Oana: When we drafted the future CPR we are not in the crisis. We are already envisaging that if an ex-ante assessment, which was done during this programming period, is still relevant for the national authorities to set up financial instruments for the future programming period, it can be used without being updated. My answer is that we are not extending this possibility but, based on the actual CPR, this is already possible. If the national authorities want to use existing ex-ante assessments, they can do so without any update.

The fi-compass factsheet published in May 2020 in relation to CRII also recommended that where an ex-ante was required it could be undertaken relatively quickly. What are your expectations, Oana, in relation to this under the new CPR?

Oana: I would say that this fi-compass factsheet published in May is still very relevant and I encourage our listeners to have a look on the fi-compass website and to see how we assessed and how we addressed this issue for the ex-ante assessment. I also think that part of the ex-ante assessment, from this 2014-2020 period, can be used for the programming because, as Ieva explained, the market failures have to be addressed at the level of the programmes. Relevant information is there for the national authorities, at the level of the programmes. Regarding the new financial instruments, there is a need for an ex-ante assessment, which should be a managerial tool. Managing authorities are free to use either the existing ex-ante assessment, or updated one or new ones, but we encourage them to use the knowledge, which already exists, at the level of the Member States. The purpose is to use the national banks or any international financial institutions, which could help them to have important added value, for the set-up of those financial instruments.

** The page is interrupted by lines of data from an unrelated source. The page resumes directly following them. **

Relaxed structures: P63/mmc Tm(0001) on Ia-3 Y2O3(110)

15 cells of Tm(0001) on 2 of Y2O3(110), with [4-510] along [1-1-1]; the film is strained by −0.5% and −2.6% in the plane and +1.4% along its normal. The learned potential PET-MAD placed the film on the substrate, for up to three pairs of terminations. DFT then relaxed up to 6 Å on each side of the interface, with the rest of the substrate held and the rest of the film rigid, and the same atoms of each slab alone.

The interface (O120Tm75Y80), relaxed in r2SCAN+rVV10:
275
Lattice="9.167 0 0 3.0557 17.2855 0 0 0 44.8" pbc="T T F"
O 3.828 2.338 6.64
O 0.858 4.26 6.577
O 9.94 10.981 6.64
O 6.97 12.902 6.577
Y 4.315 0.217 6.766
O 6.652 5.924 6.796
O 2.449 6.985 6.838
Y 10.426 8.86 6.766
O 3.596 14.566 6.796
O 8.56 15.627 6.838
Y 1.542 2.227 6.945
Y 7.653 10.87 6.945
Y 4.61 6.529 6.972
Y 10.722 15.171 6.972
O 8.508 1.963 7.148
Y 7.928 4.171 7.119
O 5.452 10.606 7.148
Y 4.872 12.814 7.119
O 2.268 0.02 7.184
O 8.379 8.663 7.184
Y 1.724 5.346 8.287
Y 7.836 13.989 8.287
O 5.252 7.834 8.521
O 11.364 16.477 8.521
O 5.252 0.819 8.585
O 4.039 5.229 8.563
Y 7.452 7.266 8.597
O 2.197 9.462 8.585
O 10.151 13.872 8.563
Y 4.396 15.909 8.597
Y 4.409 2.998 8.676
Y 10.521 11.641 8.676
O 6.603 3.384 8.818
O 8.701 5.402 8.82
O 3.547 12.027 8.818
O 5.646 14.044 8.82
Y 7.477 1.26 8.924
O 2.087 3.108 8.863
Y 4.421 9.903 8.924
O 8.198 11.751 8.863
O 8.435 8.544 10.233
O 5.38 17.187 10.233
O 2.057 6.441 10.308
O 8.169 15.084 10.308
Y 4.379 6.633 10.353
Y 10.491 15.276 10.353
O 8.705 2.312 10.5
O 5.65 10.955 10.5
Y 4.58 0.002 10.586
Y 7.652 4.332 10.572
O 6.586 6.342 10.634
Y 10.691 8.645 10.586
Y 4.597 12.975 10.572
O 3.531 14.985 10.634
Y 1.736 2.026 10.803
O 4.054 2.213 10.804
Y 7.847 10.668 10.803
O 10.165 10.855 10.804
O 6.852 0.077 10.896
O 3.796 8.72 10.896
Y 7.838 7.422 12.193
Y 4.782 16.065 12.193
O 6.584 3.242 12.272
O 4.05 5.587 12.281
O 3.529 11.884 12.272
O 10.161 14.229 12.281
Y 7.838 1.361 12.436
O 8.694 5.26 12.354
Y 1.726 5.683 12.436
Y 4.782 10.004 12.436
O 5.638 13.903 12.354
Y 7.838 14.325 12.436
O 2.061 3.468 12.519
O 8.173 12.111 12.519
O 0.862 0.806 12.6
O 10.028 7.841 12.591
O 6.973 9.449 12.6
O 6.973 16.484 12.591
Y 4.385 3.381 12.679
Y 10.496 12.024 12.679
O 3.917 8.638 13.988
O 10.028 17.281 13.988
Y 7.441 4.462 14.064
O 6.838 6.713 14.069
Y 4.385 13.105 14.064
O 3.783 15.356 14.069
O 3.783 1.839 14.226
O 9.894 10.482 14.226
Y 1.528 2.161 14.307
Y 4.583 6.482 14.307
Y 7.639 10.803 14.307
Y 10.695 15.125 14.307
O 8.44 2.482 14.389
O 5.385 11.125 14.389
O 2.329 6.251 14.545
O 8.44 14.893 14.545
O 5.25 4.326 14.627
Y 1.726 8.502 14.551
O 11.361 12.969 14.627
Y 7.838 17.145 14.551
Y 7.838 0.94 15.935
Y 4.782 9.583 15.935
O 2.194 3.515 16.015
O 8.306 5.123 16.023
O 8.306 12.158 16.015
O 5.25 13.766 16.023
O 0.994 0.853 16.096
O 7.106 9.496 16.096
Y 4.385 2.96 16.179
Y 7.441 7.282 16.179
Y 10.496 11.603 16.179
Y 4.385 15.924 16.179
O 5.638 1.08 16.342
O 5.117 7.377 16.334
O 9.64 7.704 16.261
O 2.583 9.722 16.342
O 11.228 16.02 16.334
O 6.584 16.347 16.261
Y 1.329 5.542 16.422
Y 7.441 14.185 16.422
O 5.385 4.231 17.73
O 2.329 12.874 17.73
O 8.173 2.119 17.812
Y 1.329 2.301 17.806
O 5.117 10.761 17.812
Y 7.441 10.944 17.806
Y 4.583 0 18.05
Y 7.639 4.321 18.05
O 2.583 6.624 17.968
Y 1.528 8.643 18.05
Y 4.583 12.964 18.05
O 8.694 15.267 17.968
O 3.529 2.018 18.131
O 9.64 10.661 18.131
Y 4.782 6.342 18.293
O 7.106 6.524 18.288
Y 10.894 14.984 18.293
O 4.05 15.167 18.288
O 9.894 4.412 18.369
O 6.838 13.055 18.369
Y 4.774 3.087 19.685
Y 10.902 11.739 19.685
O 1 1.237 19.759
O 9.653 7.578 19.773
O 7.109 9.935 19.784
O 6.58 16.207 19.773
O 5.629 0.92 19.859
Y 7.832 1.338 19.903
Y 1.727 5.681 19.929
O 2.581 9.588 19.867
Y 4.781 10.023 19.919
Y 7.831 14.333 19.901
O 5.118 7.809 19.99
O 11.24 16.401 20.015
O 6.965 3.5 20.05
O 3.912 5.121 20.072
Y 7.446 7.718 20.132
O 3.927 12.191 20.132
O 10.01 13.748 20.078
Y 4.39 16.337 20.17
O 0.875 4.321 21.499
O 6.96 12.963 21.509
Y 4.368 0.143 21.602
O 3.774 2.372 21.562
Y 10.522 8.762 21.601
O 9.917 11.037 21.596
O 6.864 6.198 21.677
Y 1.522 2.153 21.815
Y 4.575 6.464 21.775
Y 7.646 10.788 21.823
O 3.801 14.795 21.786
Y 10.699 15.096 21.788
O 8.463 15.451 21.826
O 2.324 6.803 21.866
O 8.433 1.883 21.996
Y 7.837 4.18 21.984
O 5.397 10.586 22.031
O 8.319 8.659 22.085
O 5.222 17.268 22.139
Y 4.789 12.833 22.16
Y 7.874 13.911 23.317
O 3.986 5.223 23.525
Y 1.674 5.277 23.47
O 6.637 3.36 23.628
Y 7.507 7.324 23.588
O 5.255 7.684 23.555
Y 10.501 11.623 23.65
O 10.108 13.817 23.588
O 11.226 16.322 23.589
O 5.105 0.813 23.653
Y 4.411 3.059 23.67
O 2.201 9.464 23.657
Y 4.359 15.966 23.671
Y 7.346 1.132 23.772
O 2.026 3.033 23.813
O 8.578 5.357 23.81
Y 4.448 9.753 23.794
O 8.217 11.686 23.867
O 3.552 12.004 23.855
O 5.748 14.17 23.983
Tm 4.577 6.429 25.269
Tm 10.404 15.186 25.3
Tm 7.564 4.287 25.427
Tm 4.452 0.218 25.644
Tm 1.511 2.334 25.741
Tm 1.837 8.794 25.686
Tm 7.74 11.047 25.82
Tm 3.78 12.45 25.96
Tm 6.384 14.39 26.13
Tm 7.999 7.738 26.922
Tm 1.704 5.629 27.006
Tm 5.024 9.517 27.034
Tm 4.052 16.39 27.001
Tm 7.431 1.194 27.064
Tm 4.499 3.295 27.115
Tm 10.326 10.328 28.803
Tm 6.394 5.694 28.949
Tm 11.12 13.9 28.933
Tm 8.475 16.151 28.925
Tm 9.138 3.455 28.963
Tm 2.739 1.133 29.05
Tm 3.69 7.815 29.207
Tm 7.667 12.612 29.165
Tm 4.396 11.537 29.444
Tm 7.053 9.226 29.499
Tm 5.268 14.906 29.483
Tm 5.963 2.261 29.644
Tm 3.185 4.539 29.63
Tm 9.663 6.933 29.559
Tm 11.732 17.265 29.646
Tm 6.525 0.355 32.092
Tm 0.617 1.508 32.092
Tm 3.876 2.66 32.092
Tm 7.136 3.812 32.092
Tm 1.228 4.965 32.092
Tm 4.487 6.117 32.092
Tm 7.747 7.269 32.092
Tm 1.839 8.422 32.092
Tm 5.099 9.574 32.092
Tm 8.358 10.727 32.092
Tm 2.45 11.879 32.092
Tm 5.71 13.031 32.092
Tm 8.969 14.184 32.092
Tm 3.062 15.336 32.092
Tm 6.321 16.488 32.092
Tm 2.597 1.098 35.032
Tm 5.856 2.251 35.032
Tm 9.116 3.403 35.032
Tm 3.208 4.556 35.032
Tm 6.468 5.708 35.032
Tm 9.727 6.86 35.032
Tm 3.819 8.013 35.032
Tm 7.079 9.165 35.032
Tm 10.338 10.317 35.032
Tm 4.43 11.47 35.032
Tm 7.69 12.622 35.032
Tm 10.949 13.774 35.032
Tm 5.042 14.927 35.032
Tm 8.301 16.079 35.032
Tm 11.56 17.232 35.032
Tm 6.523 0.348 37.855
Tm 0.616 1.501 37.855
Tm 3.875 2.653 37.855
Tm 7.135 3.805 37.855
Tm 1.227 4.958 37.855
Tm 4.486 6.11 37.855
Tm 7.746 7.263 37.855
Tm 1.838 8.415 37.855
Tm 5.097 9.567 37.855
Tm 8.357 10.72 37.855
Tm 2.449 11.872 37.855
Tm 5.708 13.024 37.855
Tm 8.968 14.177 37.855
Tm 3.06 15.329 37.855
Tm 6.32 16.482 37.855

The strained slab of P63/mmc Tm(0001) alone (Tm75), relaxed in r2SCAN+rVV10:
75
Lattice="9.167 0 0 3.0557 17.2855 0 0 0 25.6" pbc="T T F"
Tm 6.52 0.327 7.3
Tm 0.613 1.48 7.301
Tm 3.872 2.633 7.296
Tm 7.132 3.785 7.299
Tm 1.224 4.937 7.298
Tm 4.483 6.09 7.303
Tm 7.742 7.242 7.299
Tm 1.835 8.395 7.297
Tm 5.094 9.547 7.298
Tm 8.354 10.7 7.302
Tm 2.447 11.851 7.296
Tm 5.705 13.004 7.303
Tm 8.965 14.156 7.299
Tm 3.058 15.309 7.294
Tm 6.316 16.462 7.302
Tm 2.597 1.068 10.034
Tm 5.856 2.22 10.032
Tm 9.115 3.372 10.033
Tm 3.208 4.524 10.033
Tm 6.467 5.677 10.034
Tm 9.727 6.829 10.032
Tm 3.819 7.982 10.033
Tm 7.078 9.134 10.033
Tm 10.338 10.287 10.033
Tm 4.43 11.439 10.033
Tm 7.69 12.591 10.034
Tm 10.949 13.743 10.031
Tm 5.041 14.896 10.033
Tm 8.301 16.048 10.034
Tm 11.56 17.2 10.032
Tm 6.538 0.315 12.812
Tm 0.63 1.467 12.812
Tm 3.89 2.619 12.812
Tm 7.149 3.772 12.812
Tm 1.241 4.924 12.812
Tm 4.501 6.076 12.812
Tm 7.76 7.229 12.812
Tm 1.852 8.381 12.812
Tm 5.112 9.534 12.812
Tm 8.371 10.686 12.812
Tm 2.463 11.838 12.812
Tm 5.723 12.991 12.812
Tm 8.982 14.143 12.812
Tm 3.075 15.295 12.812
Tm 6.334 16.448 12.812
Tm 2.61 1.058 15.752
Tm 5.869 2.21 15.752
Tm 9.129 3.362 15.752
Tm 3.221 4.515 15.752
Tm 6.481 5.667 15.752
Tm 9.74 6.82 15.752
Tm 3.832 7.972 15.752
Tm 7.092 9.124 15.752
Tm 10.351 10.277 15.752
Tm 4.444 11.429 15.752
Tm 7.703 12.581 15.752
Tm 10.962 13.734 15.752
Tm 5.055 14.886 15.752
Tm 8.314 16.038 15.752
Tm 11.573 17.191 15.752
Tm 6.537 0.308 18.575
Tm 0.629 1.46 18.575
Tm 3.888 2.612 18.575
Tm 7.148 3.765 18.575
Tm 1.24 4.917 18.575
Tm 4.499 6.069 18.575
Tm 7.759 7.222 18.575
Tm 1.851 8.374 18.575
Tm 5.111 9.527 18.575
Tm 8.37 10.679 18.575
Tm 2.462 11.831 18.575
Tm 5.722 12.984 18.575
Tm 8.981 14.136 18.575
Tm 3.073 15.288 18.575
Tm 6.333 16.441 18.575

The interface (O120Tm75Y80), relaxed in r2SCAN+rVV10:
275
Lattice="9.167 0 0 3.0557 17.2855 0 0 0 44.8" pbc="T T F"
O 5.155 0.825 6.591
Y 1.737 5.123 6.638
O 5.423 8.007 6.604
O 2.099 9.467 6.591
Y 7.848 13.765 6.638
O 11.534 16.65 6.604
O 3.927 5.138 6.678
O 10.038 13.781 6.678
Y 4.38 2.929 6.839
O 8.736 5.522 6.801
Y 10.492 11.571 6.839
O 5.68 14.165 6.801
O 2.05 3.072 6.925
Y 7.414 7.263 6.852
O 8.161 11.714 6.925
Y 4.358 15.906 6.852
Y 7.308 1.183 7.012
O 6.492 3.271 6.987
Y 4.252 9.826 7.012
O 3.436 11.913 6.987
Y 4.395 6.605 8.216
O 8.41 8.548 8.217
Y 10.506 15.248 8.216
O 5.354 17.19 8.217
O 2.039 6.404 8.347
O 8.15 15.047 8.347
O 8.678 2.272 8.501
Y 7.67 4.283 8.467
Y 10.669 8.625 8.534
O 5.622 10.914 8.501
Y 4.615 12.926 8.467
Y 7.613 17.268 8.534
O 6.604 6.33 8.623
O 3.549 14.972 8.623
Y 1.686 2.013 8.819
Y 7.798 10.656 8.819
O 6.793 0.095 8.87
O 4.019 2.173 8.863
O 3.738 8.737 8.87
O 10.13 10.816 8.863
Y 7.839 7.403 10.233
Y 4.783 16.046 10.233
O 6.594 3.25 10.281
O 4.067 5.609 10.26
O 3.539 11.893 10.281
O 10.178 14.252 10.26
Y 7.82 1.367 10.444
O 8.694 5.261 10.364
Y 4.764 10.01 10.444
O 5.639 13.904 10.364
O 2.052 3.471 10.53
Y 1.728 5.679 10.463
O 8.163 12.114 10.53
Y 7.839 14.322 10.463
O 0.85 0.788 10.619
O 10.002 7.836 10.606
O 6.962 9.431 10.619
O 6.947 16.478 10.606
Y 4.398 3.395 10.684
Y 10.509 12.037 10.684
O 3.917 8.638 11.994
O 10.028 17.281 11.994
Y 7.441 4.462 12.07
O 6.838 6.713 12.075
Y 4.385 13.105 12.07
O 3.783 15.356 12.075
O 3.783 1.839 12.231
O 9.894 10.482 12.231
Y 1.528 2.161 12.313
Y 4.583 6.482 12.313
Y 7.639 10.803 12.313
Y 10.695 15.125 12.313
O 8.44 2.482 12.394
O 5.385 11.125 12.394
O 5.25 4.326 12.632
O 2.329 6.251 12.551
Y 1.726 8.502 12.556
O 11.361 12.969 12.632
O 8.44 14.893 12.551
Y 7.838 17.145 12.556
Y 7.838 0.94 13.941
Y 4.782 9.583 13.941
O 2.194 3.515 14.02
O 8.306 5.123 14.029
O 8.306 12.158 14.02
O 5.25 13.766 14.029
O 0.994 0.853 14.102
O 7.106 9.496 14.102
Y 4.385 2.96 14.184
Y 7.441 7.282 14.184
Y 10.496 11.603 14.184
Y 4.385 15.924 14.184
O 5.638 1.08 14.348
O 5.117 7.377 14.339
O 9.64 7.704 14.267
O 2.583 9.722 14.348
O 11.228 16.02 14.339
O 6.584 16.347 14.267
Y 1.329 5.542 14.427
Y 7.441 14.185 14.427
O 5.385 4.231 15.736
O 2.329 12.874 15.736
O 8.173 2.119 15.817
Y 1.329 2.301 15.812
O 5.117 10.761 15.817
Y 7.441 10.944 15.812
O 2.583 6.624 15.974
O 8.694 15.267 15.974
Y 4.583 0 16.055
O 3.529 2.018 16.137
Y 7.639 4.321 16.055
Y 1.528 8.643 16.055
O 9.64 10.661 16.137
Y 4.583 12.964 16.055
Y 4.782 6.342 16.299
O 7.106 6.524 16.293
Y 10.894 14.984 16.299
O 4.05 15.167 16.293
O 9.894 4.412 16.375
O 6.838 13.055 16.375
Y 4.782 3.101 17.683
Y 10.893 11.743 17.683
O 5.638 0.939 17.844
O 0.994 1.265 17.771
O 9.64 7.563 17.763
O 2.583 9.582 17.844
O 7.106 9.908 17.771
O 6.584 16.206 17.763
Y 7.838 1.361 17.927
Y 1.726 5.683 17.927
Y 4.782 10.004 17.927
Y 7.838 14.325 17.927
O 5.117 7.79 18.009
O 11.228 16.432 18.009
O 6.973 3.52 18.082
O 3.917 5.128 18.09
O 3.917 12.163 18.082
O 10.028 13.77 18.09
Y 7.441 7.703 18.17
Y 4.385 16.346 18.17
O 0.881 4.326 19.505
O 6.973 12.976 19.5
Y 4.396 0.138 19.567
O 3.8 2.396 19.562
Y 10.47 8.793 19.557
O 9.89 11.035 19.563
O 6.826 6.147 19.715
O 3.802 14.819 19.734
Y 1.547 2.162 19.785
Y 4.579 6.493 19.765
Y 7.63 10.804 19.793
Y 10.705 15.114 19.816
O 2.32 6.809 19.908
O 8.445 15.451 19.907
O 8.46 1.933 20.024
Y 7.857 4.19 20.015
O 5.363 10.563 20.022
Y 4.789 12.822 20.031
O 2.212 0.021 20.148
O 8.275 8.629 20.087
O 5.244 0.812 21.55
O 4.045 5.191 21.542
Y 1.746 5.263 21.459
O 5.233 7.828 21.519
O 2.136 9.437 21.538
Y 7.843 13.921 21.484
O 11.396 16.443 21.532
O 10.151 13.856 21.625
Y 4.445 2.999 21.651
Y 7.422 7.276 21.696
Y 10.477 11.627 21.701
O 3.504 12.05 21.735
Y 4.417 15.937 21.708
O 2.086 3.062 21.818
O 6.666 3.395 21.769
O 8.721 5.433 21.835
O 8.199 11.738 21.784
Y 7.459 1.186 21.89
Y 4.342 9.861 21.914
O 5.635 14.042 21.851
O 8.435 8.638 22.984
Y 4.378 6.651 23.202
O 5.649 10.981 23.195
Y 10.567 15.233 23.363
O 5.373 17.203 23.402
O 8.675 2.171 23.518
Y 7.787 4.316 23.481
O 2.131 6.337 23.507
Y 10.544 8.601 23.475
Y 4.616 12.892 23.469
O 8.182 15.03 23.506
Y 4.635 0.032 23.625
Y 7.718 10.565 23.581
O 3.634 15.009 23.647
Y 1.772 2.079 23.743
O 4.142 2.34 23.749
O 6.503 6.204 23.711
O 6.896 0.073 23.775
O 10.088 10.846 23.772
O 3.686 8.718 23.863
Tm 4.628 16.143 25.221
Tm 7.847 1.126 25.352
Tm 7.706 14.184 25.448
Tm 4.814 3.097 25.603
Tm 2.127 5.728 25.587
Tm 10.2 11.537 25.76
Tm 6.354 6.482 25.863
Tm 3.772 9.118 25.91
Tm 8.493 4.303 26.919
Tm 9.246 8.241 26.92
Tm 6.946 10.795 26.916
Tm 4.18 12.77 26.973
Tm 10.625 14.951 26.983
Tm 1.969 2.142 27.058
Tm 7.844 17.276 27.069
Tm 0.299 0.061 28.946
Tm 4.238 4.665 28.867
Tm 6.054 15.103 28.916
Tm 6.836 2.344 29.044
Tm 5.107 8.298 29.023
Tm 2.302 10.499 29.006
Tm 8.787 12.862 29.003
Tm 1.76 6.958 29.313
Tm 7.515 6.001 29.404
Tm 3.6 1.301 29.626
Tm 0.954 3.628 29.59
Tm 8.28 9.445 29.648
Tm 5.547 11.685 29.637
Tm 2.864 13.947 29.626
Tm 9.346 16.245 29.629
Tm 7.566 0.53 32.132
Tm 1.658 1.682 32.132
Tm 4.918 2.834 32.132
Tm 8.177 3.987 32.132
Tm 2.27 5.139 32.132
Tm 5.529 6.292 32.132
Tm 8.788 7.444 32.132
Tm 2.881 8.596 32.132
Tm 6.14 9.749 32.132
Tm 9.399 10.901 32.132
Tm 3.492 12.053 32.132
Tm 6.751 13.206 32.132
Tm 10.011 14.358 32.132
Tm 4.103 15.511 32.132
Tm 7.362 16.663 32.132
Tm 0.379 0.121 35.072
Tm 3.639 1.273 35.072
Tm 6.898 2.425 35.072
Tm 0.99 3.578 35.072
Tm 4.25 4.73 35.072
Tm 7.509 5.882 35.072
Tm 1.601 7.035 35.072
Tm 4.861 8.187 35.072
Tm 8.12 9.339 35.072
Tm 2.212 10.492 35.072
Tm 5.472 11.644 35.072
Tm 8.731 12.796 35.072
Tm 2.824 13.949 35.072
Tm 6.083 15.101 35.072
Tm 9.342 16.254 35.072
Tm 7.565 0.523 37.895
Tm 1.657 1.675 37.895
Tm 4.917 2.828 37.895
Tm 8.176 3.98 37.895
Tm 2.268 5.132 37.895
Tm 5.528 6.285 37.895
Tm 8.787 7.437 37.895
Tm 2.88 8.589 37.895
Tm 6.139 9.742 37.895
Tm 9.398 10.894 37.895
Tm 3.491 12.046 37.895
Tm 6.75 13.199 37.895
Tm 10.009 14.351 37.895
Tm 4.102 15.504 37.895
Tm 7.361 16.656 37.895
Se 13.166 10.764 0.109
Se 13.097 2.266 0.18
Se 9.606 13.006 0.151
Li 8.292 2.292 0.378
Se 9.705 8.456 0.377
Mg 4.805 4.328 0.512
Li 4.756 8.78 0.539
Mg 4.886 12.953 0.471
Sn 1.248 6.483 0.642
Sn 1.413 15.219 0.589
Li 8.262 10.883 0.724
Sn 11.131 6.006 1.838
Sn 13.313 10.806 2.645
Li 6.242 6.54 2.731
Li 9.635 13.082 2.691
Se 4.875 4.303 3.129
Se 4.925 8.693 3.051
Mg 9.506 8.778 3.116
Se 4.821 12.958 3.094
Se 1.313 6.449 3.16
Se 12.054 12.87 3.256
Se 8.411 11.006 3.362
Se 12.092 8.643 3.523
Se 1.189 10.667 3.514
Se 8.681 6.395 3.572
Li 2.555 8.521 3.803
Sn 5.926 10.782 3.895
Li 13.533 6.407 4.174
Mg 12.124 8.69 6.17
Se 2.528 8.553 6.353

One interstitial Sn atom (Li16Mg8Se32Sn9, charge +1, atomic moments summing to 0.7 μB), relaxed in r2SCAN+rVV10:
65
Lattice="0 8.6524 -6.6792 0 8.6524 6.6792 14.4555 0 0" pbc="T T T"
Se 9.6 8.622 -6.488
Li 4.777 8.824 -6.025
Li 13.229 6.405 -4.009
Li 6.09 6.592 -3.868
Mg 9.567 8.678 -3.854
Sn 13.309 10.788 -3.925
Se 1.289 6.508 -3.555
Se 8.403 10.944 -3.621
Se 4.809 8.726 -3.525
Se 1.381 10.695 -3.257
Se 8.481 6.485 -3.196
Se 12.011 8.497 -3.185
Se 12.087 13.006 -2.945
Mg 2.339 4.321 -2.844
Sn 6.017 10.751 -2.792
Mg 2.45 12.914 -2.798
Li 2.479 8.525 -2.656
Li 9.614 12.717 -2.366
Li 12.119 4.232 -0.994
Sn 8.416 6.45 -0.672
Mg 12.086 8.577 -0.654
Li 1.062 10.654 -0.658
Li 1.025 2.018 -0.549
Sn 8.338 15.161 -0.506
Se 5.932 10.818 -0.251
Se 5.953 2.171 -0.248
Se 2.357 4.314 -0.213
Se 2.351 12.996 -0.176
Li 12.06 13.026 -0.184
Se 13.241 6.334 -0.058
Se 2.367 8.537 -0.149
Se 13.34 15.192 0.022
Se 13.097 2.25 0.125
Se 9.778 4.427 0.052
Se 6.031 6.535 0.093
Se 13.128 10.756 0.108
Se 5.92 15.255 0.123
Se 9.578 8.623 0.164
Se 9.547 13.053 0.151
Li 8.345 2.296 0.436
Mg 4.845 4.302 0.515
Li 4.778 8.739 0.525
Mg 4.842 12.962 0.508
Sn 1.257 6.478 0.639
Sn 1.392 15.26 0.59
Li 8.237 10.914 0.663
Sn 11.157 6.009 1.874
Sn 13.289 10.844 2.649
Li 9.62 13.044 2.699
Li 6.198 6.575 2.76
Mg 9.562 8.665 2.851
Se 4.915 4.305 3.133
Se 4.859 8.705 3.055
Se 4.843 12.919 3.127
Se 1.358 6.43 3.168
Se 12.051 12.917 3.241
Se 8.447 10.895 3.303
Se 1.215 10.718 3.424
Se 12.111 8.701 3.516
Se 8.546 6.435 3.627
Li 2.497 8.546 3.83
Sn 5.982 10.738 3.894
Li 13.534 6.43 4.149
Mg 12.098 8.723 6.146
Se 2.502 8.612 6.368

Another feature is the requirement that allows contributions to be made in successive programmes. This has implications for financial instruments that will be active beyond the end of a programming period and particularly equity funds. Previously the regulations allowed for escrow accounts to be used but this is no longer the case. Ieva, How do you expect managing authorities to take advantage of the new rules?

Ieva: I think it is a great opportunity for the managing authorities. And in fact, in the sense, to start setting up financial instruments now, under the current programming period. We think that the major new rule that we have in relation with financial instruments is simpler, more transparent and flexible. In addition, we hope that by taking advantage of these new provisions, it will very much facilitate the take up on financial instruments and their faster implementation. However, the meaning of this new rule is that the financial instrument operation is approved in one programming period and its implementation continues into subsequent periods. It means that the managing authorities, when thinking about their financial instruments and selecting their financial intermediaries will think of these financial instruments as lasting longer than one programming period. So they will not have to start the set-up of the financial instruments all over again in the next programming period. It also means that, for these financial instruments to continue longer, there will be a need for legal and financial agreements, which foresee such continuation. It means that the procurement was done appropriately and that the funding agreements envisage this continuation into the subsequent period. Another important point that we should not forget is that in each programming period, all this eligible expenditure related to that period is declared to the European Commission, so that we avoid situations of declaring the same expenditure twice. I think those managing authorities, which are thinking about financial instruments and think that there is an opportunity if they started today; can set up these financial instruments with a future vision into the next programming period.

And finally, is there anything else we need to know about programming and design under the new CPR? I think the articles are fairly clear and straightforward and is designed to keep the maximum flexibility. Is this correct, Oana?

Oana: Indeed, it was our purpose to have clear and flexible articles.  I would also like to draw your attention to two aspects based on the questions that we have already received from Member States. One aspect is linked to the market failure to be addressed by the financial instrument. Financial instruments should provide support in line with the policy objectives to cover the identified market failures at the level of the underlying programmes. The condition for the market failure has to be fulfilled at the level of the financial instrument, and not at the level of each final recipient. There is no requirement to show that for each final recipient there was a lack of sufficient funding from market sources. The second aspect refers to the fact that financial instruments should not be used for refinancing purposes. Financial instruments should provide support for investments or parts of the investments, which are not physically completed or fully implemented at the date of the investment decision.

Thank you, Oana, Ieva, for taking part in this interview.

Oana: Thank you very much Desmond and thank you to the listeners. We hope that this was useful and I would like to say that we are waiting now to receive feedback from the national authorities and to see if the design we envisaged works in practice.

Ieva: Thank you very much from me as well and I would like to say and hope that the new rules that we presented today will help to set up the financial instruments faster and to accelerate the implementation later on.